§ Reading text

"""

At its core, blockchain technology represents an opportunity to recreate the financial system that we know today in a parallel, Internet-based universe that is both transparent and secure. The same principles that govern securities—issuance, trading, clearing, and settlement—would continue to apply. But they would operate on the network architecture of the Internet, instead of on the complex myriad of trading, clearing, settlement, and depository venues that have been created over time across multiple asset classes.

We have not addressed crowdfunding, P2P networks, or payments in our capital markets analysis, but there are indications that institutional investors have already started to use crowdfunding websites to gain stakes in new businesses, such as in the real estate sector. One website, for example, enables crowdfunders to pool their capital and compete with institutional investors or coinvest with venture capital funds. There is a perceived threat that more buy-side firms will tap crowdfunding sites. And as more institutional investors start to recognize the opportunities that crowdfunding websites provide, there could be an emerging threat to parts of the CMIB industry, such as the private placements market or the corporate and investment banking payments world.

In sum, the line between paradigm changers and disrupters is not well defined in these early stages. But if investment banks react creatively to the new digital dimension, they can find ways to turn potential disruption and disintermediation into real opportunity and competitive advantage. (See “Co-Innovate to Assimilate.”)

CO-INNOVATE TO ASSIMILATE

Seizing Opportunities

Investment banks have the option to try to embrace digital technology and become new types of intermediaries. But they must first conduct a systematic review of all areas where the business model can be upgraded through cost reduction, better distribution that lifts revenues, and improved capital usage at the transaction level.

"""

§ Activity
Using the passage on blockchain and investment banks, give a brief answer to each question below.
(a) Which four principles governing securities would continue to apply?
(b) Which sector is named as an example of where institutional investors have started to use crowdfunding websites to gain stakes in new businesses?
(c) In which three ways can the business model be upgraded, according to the final paragraph?

§ Data below

"""

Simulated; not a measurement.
{"formula": "ThOS", "space_group": "P4/nmm", "property": "relaxed structure and ground state", "method": {"name": "r²SCANh", "program": "dft", "in_general": "The crystal is relaxed with density functional theory in a plane-wave PAW code, using r²SCANh, a hybrid of r²SCAN with a tenth of exact exchange, with spin. DFT starts from a learned potential's guess (PET-MAD or PET-OMat) where that lies near the starting structure, and from the starting structure too where the guess goes far. A few collinear magnetic orders are tried wherever a moment survives, and the relaxation keeps the starting symmetry unless such an order lowers it. All this is at 0 K, for perfectly ordered crystals, without zero-point energy, spin–orbit coupling, a Hubbard U or long-range dispersion forces. Here r²SCAN relaxes each crystal first and searches its magnetic orders. r²SCANh then relaxes it again on a coarser k-mesh, and its energy is corrected to the usual mesh by the change that r²SCAN shows between the two. That leaves an error of about 2 meV per atom in an insulator, and up to 20 in a metal. Where both functionals give a crystal no moments and a gap of over 0.15 eV, and r²SCAN shows that the coarser mesh displaces its structure, that is corrected in the same way."}, "notes": ["Thorium has no stable isotope, so this crystal is radioactive."], "values": {"volume_Å3_per_atom": 17.78, "density_g_per_cm3": 8.72, "formation_energy_eV_per_atom": -3.412, "band_gap_eV": 2.13, "least_direct_gap_eV": 2.13, "magnetic_order": "none"}, "structure": {"origin_choice": 2, "cell": {"a": 3.971, "c": 6.764}, "sites": [["Th", "2c", 0.25, 0.25, 0.1993], ["O", "2a", 0.75, 0.25, 0], ["S", "2c", 0.25, 0.25, 0.6393]], "relaxed_in": "r²SCANh", "starting_structure": "a measured one from the Crystallography Open Database", "before_relaxation": {"space_group": "P4/nmm", "origin_choice": 2, "cell": {"a": 3.958, "c": 6.747}, "sites": [["Th", "2c", 0.25, 0.25, 0.2008], ["O", "2a", 0.75, 0.25, 0], ["S", "2c", 0.25, 0.25, 0.6383]]}}, "measured": ["Measured at 100 K: a = 3.958 Å and c = 6.747 Å (Koscielski et al., Inorganic Chemistry, 2012; COD 4329799). The relaxed volume is 0.9% larger. In the measured cell, the relaxed fractional coordinates put every atom within 0.01 Å of its measured place."], "notes_on_the_results": {"notes": ["Relaxed ThOS: space group P4/nmm, 6 atoms in the primitive cell, 17.78 Å³ per atom, 8.72 g/cm³", "Neighbours: Th has 4 O at 2.40 Å and 5 S (1 at 2.98 and 4 at 3.01 Å) [1 more S at 3.79 Å]. O has 4 Th at 2.40 Å. S has 5 Th (1 at 2.98 and 4 at 3.01 Å). The shortest Th–Th distance is 3.89 Å.", "Formation energy: −3.412 eV per atom, from fcc Th (space group Fm-3m), O₂ molecules and orthorhombic S₈ (space group Fddd).", "Magnetism: no moments.", "r²SCAN had relaxed the crystal to 17.85 Å³ per atom.", "Band gap (r²SCANh): 2.13 eV, direct, at Γ. On this structure r²SCAN's gap is 1.52 eV, and direct."]}, "run_times": {"this_calculation": ["r²SCAN single point, 4 runs (6 atoms): from 5 s (75 k-points) to 15 s (384 k-points) on 4 vCPUs, summing to 33 s.", "r²SCAN relaxation (6 atoms, 96 k-points, 7 steps): 8 s on 4 vCPUs (Intel Xeon).", "r²SCANh relaxation (6 atoms, 75 k-points, 5 steps): 19 s on 16 vCPUs (AMD EPYC).", "r²SCAN single point with band energies, 2 runs (6 atoms, 96 k-points): 8 s (bands at 3 k-points) and 11 s (bands at 78 k-points) on 4 vCPUs (Intel Xeon).", "r²SCANh single point (6 atoms, 108 k-points): 5 s on 16 vCPUs (AMD EPYC).", "Together these used 10 vCPU-minutes."]}}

"""

§ Solution below
(a) Issuance, trading, clearing, and settlement.
(b) The real estate sector.
(c) Through cost reduction, better distribution that lifts revenues, and improved capital usage at the transaction level.